• TASK BRIEF:
Go through the data below. List every line that holds the word "shear".

• EXTRACTED DATA:
Start of Block

Calculated properties

1. rock-salt VC (space group Fm-3m): DFT (r2SCAN) (remark: without LO-TO splitting) highest zone-center phonon frequency 535 cm⁻¹
2. ordered Sn0.5Ge0.1Si0.4 (space group No. 160): PET-MAD-S 1.6 (machine-learned potential) (remark: without LO-TO splitting) highest zone-center phonon frequency 397 cm⁻¹
3. Au4 Ge1 In1 (space group No. 146): PET-OMAD-S (machine-learned potential) (remark: without LO-TO splitting) highest zone-center phonon frequency 158 cm⁻¹
4. Ag1 Al1 Cu2 Li4 (space group No. 166): MACE-MPA-0 (machine-learned potential) (remark: without LO-TO splitting) highest zone-center phonon frequency 403 cm⁻¹
5. rhombohedral AgBiSe2, +3.6% axial strain in the [11-20] direction: MACE-MPA-0 (machine-learned potential) (remark: without LO-TO splitting) highest zone-center phonon frequency 145 cm⁻¹
6. Al1 Fe2 V1 (space group No. 225), +2% (110) biaxial strain: DFT (LDA) (remark: without LO-TO splitting) highest zone-center phonon frequency 396 cm⁻¹
7. Mo1 Te2, 2D sheet, biaxially strained in plane by -0.5%: CHGNet 0.3.0 (machine-learned potential) (remark: without LO-TO splitting) highest zone-center phonon frequency 255 cm⁻¹
8. In1 N3 Sc1 Y1 (space group No. 156), +3.6% shear deformation between [11-20] and [0001]: DFT (r2SCAN) (remark: without LO-TO splitting) highest zone-center phonon frequency 608 cm⁻¹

DFT results

Q: What does RPBE give for interstitial N at the asymmetric 70° grain boundary (10 -6 -4 1)/(8 -6 -2 -9) in hcp Ru (site ranked 1 of 130 from the most stable by a learned potential, 0.99 solute atoms per nm²) (remark: not checked against measurements)?
A: The solute segregation energy with respect to the most stable solute site in bulk Ru (negative for attraction) is -2.08 eV.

Calculated properties

Crystal & Space group & System & Functional & Remark & Conduction-band effective mass [m0] \\
\hline
C18H8N4O2 & #12 & under 1 GPa pressure & SG4 & doubtful & 1.49 \\
GeHfO3 & Pm-3m & - & DFT-PBEsol & - & 0.27 \\
C3H5NS2 & P-1 & - & DFT-r2SCAN & - & 3.41 \\
InAl3BP5 & #160 & - & DFT-r2SCAN & - & 0.19 \\
Cs2La2OSe3 & #156 & - & DFT-HSE06 & - & 0.65 \\
C6H7NTe3 & #11 & - & HSE06+D3 & - & 1.36 \\
C32H22CuN8O4S4 & #1 & under 2 GPa pressure & rVV10+SOC & doubtful: the gap is so narrow that the bands may be inverted & 2.37 \\
C24H14N2O2Se2 & #14 & - & mBEEF & doubtful & 5.28 \\
TiW2O8 & #164 & - & LDA+U & - & 0.83 \\
LiBC & #194 & - & DFT-PBEsol & - & 0.18 \\
CsNaLiSb & #11 & - & DFT-PBEsol & - & 0.18 \\
ordered Ta1.5Nb0.5O5 & #8 & +0.8% biaxial strain parallel to (001) & vdW-DF-cx & doubtful & 0.42 \\
LiScZr2O6 & #146 & - & DFT-r2SCAN & - & 2.08 \\
PbClI & #62 & - & LDA (VWN) & - & 0.36 \\
LuAgMo2O8 & #164 & under 5 GPa pressure & DFT-PBEsol & - & 1.74 \\
C22H32S4 & #2 & - & r²SCAN+D3(BJ) & - & 2.50 \\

Crystal & Symmetry & Method & Bandgap (r2SCAN, SOC included) [eV] \\
\hline
Sn$_2$KI$_5$ & I4/mcm & r2SCAN + SOC & 1.49 \\
Rb2CuVSe4 & Fddd & r2SCAN + SOC & 1.19 \\
CaVO$_6$P & P2$_1$/c & r2SCAN + SOC & 2.65 \\
ZnGaAlTe2Se2 & C2 & r2SCAN + SOC & 1.75 \\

{"formula": "Nb2Co2Al", "sg": "C2/m", "xc": "r2SCAN meta-GGA", "density of states N(E) averaged over approximately E_F ± 0.4 eV [states/eV per atom]": 0.920}
{"formula": "Zr2N", "sg": "I4_1/amd", "xc": "HSE06 hybrid DFT", "density of states N(E) averaged over approximately E_F ± 0.4 eV [states/eV per atom]": 0.320}
{"formula": "MgAu5Bi", "sg": "P4/mmm", "case": "point defect Au_Bi (q = 0), calculated in a cell of 28 atoms", "xc": "optB88-vdW", "density of states N(E) averaged over approximately E_F ± 0.4 eV [states/eV per atom]": 0.361}
{"formula": "hexagonal Fe3Sn", "case": "point defect Cr_Fe, on 1 of 18 sublattice sites", "xc": "HSEsol", "density of states N(E) averaged over approximately E_F ± 0.4 eV [states/eV per atom]": 0.372, "spin polarization near E_F [%]": -28.03, "net magnetic moment of the simulation cell (spin only) [μB]": 51.92, "maximum local spin moment [μB]": 3.325}
{"formula": "In3Ga3Se8", "sg": "R-3m", "case": "S substituting for Se (next to 2 Ga and 2 In), 1 in 16", "xc": "BEEF-vdW", "density of states N(E) averaged over approximately E_F ± 0.4 eV [states/eV per atom]": 0.274}
{"formula": "Nb3Mo5CN7", "sg": "Pm", "xc": "mBEEF", "density of states N(E) averaged over approximately E_F ± 0.4 eV [states/eV per atom]": 0.287}
{"formula": "YCu7O12", "sg": "Im-3", "case": "neutral O vacancy, 40-atom cell", "xc": "HSE06 hybrid DFT", "density of states N(E) averaged over approximately E_F ± 0.4 eV [states/eV per atom]": 0.243}
{"formula": "AgAl7", "sg": "Fm-3m", "case": "point defect Sn_Al (next to 2 Ag and 10 Al), on 1 of 28 sublattice sites", "xc": "r2SCAN meta-GGA", "density of states N(E) averaged over approximately E_F ± 0.4 eV [states/eV per atom]": 0.321}
{"formula": "CdOsF6", "sg": "R-3", "xc": "DFT (PBEsol)", "density of states N(E) averaged over approximately E_F ± 0.4 eV [states/eV per atom]": 0.494, "spin polarization near E_F [%]": -99.31}
{"formula": "Sc4Rh2CoZn", "sg": "R-3m", "case": "point defect La_Sc (next to 1 Co, 4 Rh, 6 Sc and 3 Zn), on 1 of 16 sublattice sites", "xc": "DFT (PBEsol)", "density of states N(E) averaged over approximately E_F ± 0.4 eV [states/eV per atom]": 0.561}
{"formula": "Ca2PdZn7", "sg": "C222", "case": "point defect Sr_Ca, on 1 of 6 sublattice sites", "xc": "SOGGA", "remark": "doubtful", "density of states N(E) averaged over approximately E_F ± 0.4 eV [states/eV per atom]": 0.397}
{"formula": "Ni6InSn", "sg": "P-6m2", "xc": "LAK", "density of states N(E) averaged over approximately E_F ± 0.4 eV [states/eV per atom]": 1.029}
DFT results

1. NiCuAl, (110) film, about 12 Å thick, with In for the outermost Al: DFT (PBEsol) density of states within about 0.2 eV of the Fermi energy 0.468 states/eV per atom
2. cadmium zinc chloride CdZnCl4 (C2/m), two-dimensional crystal, 1L: HSE06@PBE theoretical band gap Eg 5.47 eV
3. Sn3GeO8 (Immm): vdW-DF-cx (remark: doubtful: it includes the strain energy of another functional's geometry) formation energy -1.83 eV/atom
4. LiB2C4 (Cmmm): DFT (PBE) cell length a 4.575 Å, lattice parameter b 7.866 Å, lattice constant c 3.700 Å
5. (100)-oriented Te5Se surface (P2), d_slab = 17.4 Å: rSCAN VBM depth below vacuum 5.23 eV
6. strontium gallium tantalum oxide Sr2GaTaO6 (I4/m): DFT (r2SCAN) V/N 12.3 A^3/atom [measured: volume 12.27 Å³/atom (298 K, diffraction)]
7. GeS2 (C2/m), substitutional bismuth impurity at the germanium site, 1-in-12 replacement: r2SCAN+D3(BJ) theoretical largest Eg near the Fermi energy 1.308 eV, theoretical HOMO-LUMO gap 0.350 eV [measured: undoped GeS2 (phase not stated): band gap 3.4 eV]
8. (0001)-oriented intermetallic Cu3Sn surface (P63/mmc), d_slab = 6.4 Å: BLYP density of states within about 0.2 eV of the Fermi energy 0.467 states/eV per atom
9. Co, (10-10)-oriented film, approximately 11 Å thick, with Fe on the outermost Co sites: DFT (PBE) density of states within about 0.2 eV of the Fermi energy 1.007 states/eV per atom, spin polarisation near the Fermi level -70.33 %, max. atomic spin moment ms 2.790 Bohr magnetons
10. tantalum oxide Ta2O5 (Pmmn), (010) surface plane, d_slab = 13.0 Å: DFT (PBEsol) VBM depth below vacuum 5.64 eV
11. WNbS2Se2 (P3m1), substitutional phosphorus impurity at the selenium site (next to 3 Nb), 1-in-8 replacement: GFN1-xTB (tight binding) density of states within about 0.4 eV of the Fermi energy 0.594 states/eV per atom
12. Ba2AlSb, (010) film, about 10 Å thick (on the ordered crystal's own axes), with Bi for the outermost Sb: DFT (PBEsol) electron work function 2.90 eV
13. potassium lanthanum molybdenum oxide KLaMoO4 (P4/nmm), substitutional bismuth impurity at the molybdenum site, 1-in-4 replacement: DFT (PBEsol) cell length a 3.971 Å, lattice constant c 13.73 Å, mean distance between the dopant and its 6 nearest neighbours 2.373 Å, relative change in volume per atom 6.657 %
14. MoPtNi (Imm2): PET-OMat-S (machine-learned potential) Voigt–Reuss–Hill shear modulus 103.5 GPa, VRH Young's modulus 271.9 GPa
15. Ga4AsSb3 (R3m), substitutional silicon impurity at the arsenic site, 1-in-4 replacement: PBE+D3(BJ) (remark: doubtful) density of states within about 0.4 eV of the Fermi energy 0.123 states/eV per atom
16. BiAsO4 (I41/a), (001) surface, 11.6 Å film: LAK theoretical band gap Eg 3.28 eV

Calculated properties

r²SCAN (Freysoldt) predicts that a fourfold-coordinated vacancy adjacent to one Al dopant in polar HfO₂ at Δμ(O) = −3 eV has an E_rel (first electron) of 1.13 eV, a vertical trap depth of the first electron of 2.96 eV, a defect correlation energy U of 0.278 eV and a binding energy E_bind of 0.721 eV.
Simulation summary

benzotriazole adsorbed on hydroxylated anatase TiO2(001), with 4.7 terminal OH per nm², intact molecule, surface coverage 0.78 nm^-2 by r²SCAN+rVV10 (remark: the real surface's reconstruction is left out) → shortest bond from adsorbate N to surface Ti 2.35 Å, largest change in N-N bond length on adsorption -0.016 Å
Mo(NtBu)2(NMe2)2 adsorbed on bare TiN(100), coverage 0.56 per nm², intact by rev-vdW-DF2 → shortest bond from adsorbate N to surface Ti 1.97 Å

Computed values

InAs [F$\bar{4}$3m, No. 216], vacancy-type Frank partial dislocation, Burgers vector b = 1/3⟨111⟩, dislocation line ∥ ⟨110⟩, stacking fault plane (111), most stable core found, periodic dipole array, core–core distance 16 Å
functional: r2SCAN
remark: not checked against measurements; the cell has little or no gap, so it may not be converged
shortest In-As bond (at the In core): 2.59 Å
longest In-As bond (at the In core): 2.76 Å
shortest In-In bond (at the In core): 2.79 Å
longest In-In bond (at the In core): 2.83 Å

DFT results

crystal  case  functional  result
gaseous OsH4  name: osmium tetrahydride  ωB97M-V//ωB97X-D3(BJ)  contribution of osmium 5d atomic orbitals to the molecular orbital holding the excess electron in the relaxed anion 68 %; contribution of hydrogen 1s atomic orbitals to the molecular orbital holding the excess electron in the relaxed anion 25 %; excess-electron orbital weight outside the occupied free-atom shells (relaxed anion) 7 %; excess-electron orbital RMS radius (optimised anion) 1.6 Å
gaseous OsF4  name: osmium tetrafluoride  ωB97M-V//ωB97X-D3(BJ)  contribution of osmium 5d atomic orbitals to the molecular orbital holding the excess electron in the relaxed anion 72 %; contribution of osmium 6s atomic orbitals to the molecular orbital holding the excess electron in the relaxed anion 26 %; excess-electron orbital RMS radius (optimised anion) 1.3 Å
gaseous OsOCl2  name: dichlorooxoosmium  ωB97M-V//ωB97X-D3(BJ)  contribution of osmium 5d atomic orbitals to the molecular orbital holding the excess electron in the relaxed anion 66 %; contribution of oxygen 2p atomic orbitals to the molecular orbital holding the excess electron in the relaxed anion 25 %; contribution of chlorine 3p atomic orbitals to the molecular orbital holding the excess electron in the relaxed anion 5 %; excess-electron orbital RMS radius (optimised anion) 1.4 Å
gaseous OsH2  name: osmium dihydride  ωB97M-V//ωB97X-D3(BJ)  contribution of osmium 5d atomic orbitals to the molecular orbital holding the excess electron in the relaxed anion 49 %; contribution of osmium 6s atomic orbitals to the molecular orbital holding the excess electron in the relaxed anion 48 %; excess-electron orbital RMS radius (optimised anion) 1.7 Å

End of Block

• ANSWER SECTION:
8. In1 N3 Sc1 Y1 (space group No. 156), +3.6% shear deformation between [11-20] and [0001]: DFT (r2SCAN) (remark: without LO-TO splitting) highest zone-center phonon frequency 608 cm⁻¹
14. MoPtNi (Imm2): PET-OMat-S (machine-learned potential) Voigt–Reuss–Hill shear modulus 103.5 GPa, VRH Young's modulus 271.9 GPa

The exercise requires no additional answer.